Consider the following integral for $f \in C_c^{\infty}(\mathbb R^n)$, $x_0$ fixed (possibly zero), and $n \ge 3$
$$F(\lambda) = \int_{\mathbb R^n} e^{i\lambda \vert x-x_0 \vert^2} \frac{f(x)}{\vert x \vert^{n-2}} \ dx.$$ Does there exist a stationary phase type-formula describing the asymptotic of that integral?
This integral is finite as can be seen by switching to polar coordinates, observe that $\vert x \vert^{n-2}$ is also the Green's function of the Laplacian.

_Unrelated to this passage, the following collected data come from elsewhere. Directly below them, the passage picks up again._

Calculations on a single Pd adatom on W(110) with r2SCAN+rVV10 yield a shortest distance to an W atom at the transition state of the lowest-barrier hop of 2.50 Å, a z_TS − z_top(clean) for the lowest-barrier hop of 2.05 Å, a Bader partial charge at the lowest-barrier hop's transition state of -0.47 e and a magnitude of the adatom's Hirshfeld spin moment at the transition state of the lowest-barrier hop of 0.00 μ_B.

DFT results

We ran r²SCANh on Al1 Cu2 Mg28 O32 Sb1 in Cmmm, no. 65 and found that its calculated band gap with spin-orbit coupling is 2.35 eV, its density is 4.01 g/cm³ and its energy above competing phases is 110 meV/atom.

We ran HSE06 on Ba1 Ca7 O40 Sn16 in Fmm2, no. 42 and found that its calculated band gap with spin-orbit coupling is 2.87 eV, its density is 5.33 g/cm³ and its energy above competing phases is 111 meV/atom.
Calculated properties

[SevenNet-0 (machine-learned potential)] ordered In0.5Ga1.5O3 (space group Cm), +4.5% (001) biaxial strain: elastic strain energy = 37.66 meV per atom, ⟨σ_∥⟩ (tension positive) = 10.74 GPa
[PBE+D3(BJ)] ordered ZnS0.2Se0.8 (space group R3m): hole effective mass (harmonic mean over directions) = 0.268 m_e
[GLLB-SC] rock salt zinc monoxide: calculated band gap = 2.01 eV [observed: ZnO (P63mc): band gap = 3.44 eV]
[DFT-PBEsol] Hf1 O6 Ru1 Sn2 (space group P4/mmm), under 16 GPa pressure: density of states within about 0.2 eV of the Fermi energy = 0.371 states/eV per atom, spin polarisation in the vicinity of the Fermi level = 10.62 %, highest spin moment of any atom = 0.517 μ_B
[DFT-PBE] alpha-cristobalite silicon(IV) oxide (space group P4_12_12): structural energy difference relative to the P213 form = -3.02 meV per atom
[PET-MAD-S 1.6 (machine-learned potential)] Ag1 Au4 Pd1 (space group P-6m2), under 9 GPa pressure: average volume per atom = 16.5 A^3/atom
[PW91] C3 Ge1 Sn4 (space group P3m1): average volume per atom = 19.4 A^3/atom
[PBE+U] Ge2 O4 S2 Sn1 (space group P1): average volume per atom = 18.3 A^3/atom
[DFT-PBEsol] antiperovskite La3InN (space group Pm-3m): density of states within about 0.2 eV of the Fermi energy = 0.515 states/eV per atom
[DFT-PBEsol] Al1 C1 Mn3 (space group Pm-3m): lowest optical phonon frequency at Γ (imaginary shown as negative) = 211.5 cm⁻¹
[DFT-PBEsol] TaNbTiN3 (space group P-6): a-axis length = 5.139 angstrom, c = 2.849 angstrom, volumetric mass density = 9.268 g/cm3, average nearest-neighbour interatomic distance = 2.063 angstrom
[PW91] pyrargyrite Ag3SbS3 (space group R3c), -2.4% biaxial strain in the (0001) plane: calculated band gap = 0.38 eV [observed: unstrained Ag3SbS3 (pyrargite, R3c): optical gap = 1.93 eV (single crystal, 300 K, absorption edge)]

DFT results

According to r²SCAN, an In atom (neighbours O at 2.04, 2.09 and 2.18 Å; nearest metal Zn at 2.77 Å; 3.41 Å from the defect) with the most spin in its sphere at an O vacancy holding one H (charge 0; as H on metal; the missing O was bonded to 2 In and 1 Ga; nearest metals Ga at 1.7 Å, In at 1.9 Å, Ga at 3.3 Å, In at 3.4 Å and Zn at 3.7 Å) in low-density a-InGaZnO4 model with ρ = 4.75 g·cm⁻³ (remark: not checked against measurements; a learned potential made the glass; this method's Ga and In couplings were 30 to 70% too small in two measured radicals; the isotropic part lacks core polarization; this form is never the stable one in HSE06) has an isotropic hyperfine interaction with the indium-115 nucleus of 6511 MHz, a principal value of A(¹¹⁵In) with the smallest magnitude of 6406 MHz, a principal value of A(¹¹⁵In) with the second-largest magnitude of 6407 MHz and a principal hyperfine parameter A_ii of ¹¹⁵In (largest in magnitude) of 6719 MHz.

Calculated properties

## tetragonal AsBSi2 [I-42d], at 300 K
r2SCAN meta-GGA results
frequency below which heat is carried in 100 nm grains (50%): 129 cm-1
frequency below which heat is carried in 100 nm grains (90%): 271 cm-1

## tetragonal GeMnO6Sn [P42nm], at 300 K
r2SCAN+U results
frequency below which heat is carried in 100 nm grains (50%): 129 cm-1
frequency below which heat is carried in 100 nm grains (90%): 275 cm-1

## monoclinic F5InMg [C2/c], at 300 K
r2SCAN meta-GGA results
frequency below which heat is carried in 100 nm grains (50%): 77 cm-1
frequency below which heat is carried in 100 nm grains (90%): 297 cm-1

## pyrite-type ruthenium ditelluride, at 300 K
r2SCAN meta-GGA results
frequency below which heat is carried in 100 nm grains (50%): 96 cm-1
frequency below which heat is carried in 100 nm grains (90%): 169 cm-1

## orthorhombic thulium orthoferrite [Pnma], at 600 K
r2SCAN+U results
frequency below which heat is carried in 100 nm grains (50%): 76 cm-1
frequency below which heat is carried in 100 nm grains (90%): 354 cm-1

## triclinic barium zinc pyrophosphate [P-1], at 600 K
r2SCAN meta-GGA results
frequency below which heat is carried in 100 nm grains (50%): 56 cm-1
frequency below which heat is carried in 100 nm grains (90%): 928 cm-1

## orthorhombic F3ORu [P212121], at 300 K
r2SCAN meta-GGA results
frequency below which heat is carried in 100 nm grains (50%): 68 cm-1
frequency below which heat is carried in 100 nm grains (90%): 280 cm-1

## rhombohedral AlC2KO6 [R-3], at 600 K
r2SCAN meta-GGA results
frequency below which heat is carried in 100 nm grains (50%): 99 cm-1
frequency below which heat is carried in 100 nm grains (90%): 345 cm-1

Only the case $x_0=0$. Write $x=r\omega$ in spherical coordinates so that $$ F(\lambda)=\int_0^\infty e^{i\lambda r^2}r\, dr \int_S f(r\omega)\, d\omega $$ with $S$ being the unit sphere. Since $f \in C^\infty$, the function $u(r)=\int_S f(r\omega)\, d\omega$ belongs to $C^\infty ([0, \infty))$ and has vanishing odd derivatives at 0. Then $v(r)=u(\sqrt r)$ is smooth on $[0, \infty)$ and $$ F(\lambda)=\int_0^\infty e^{i \lambda r^2}ru(r)\, dr=\frac 12 \int_0^\infty e^{i\lambda s}v(s)\, ds. $$ Now the asymptotic behaviour depends on the value of $v$ and its derivatives at 0.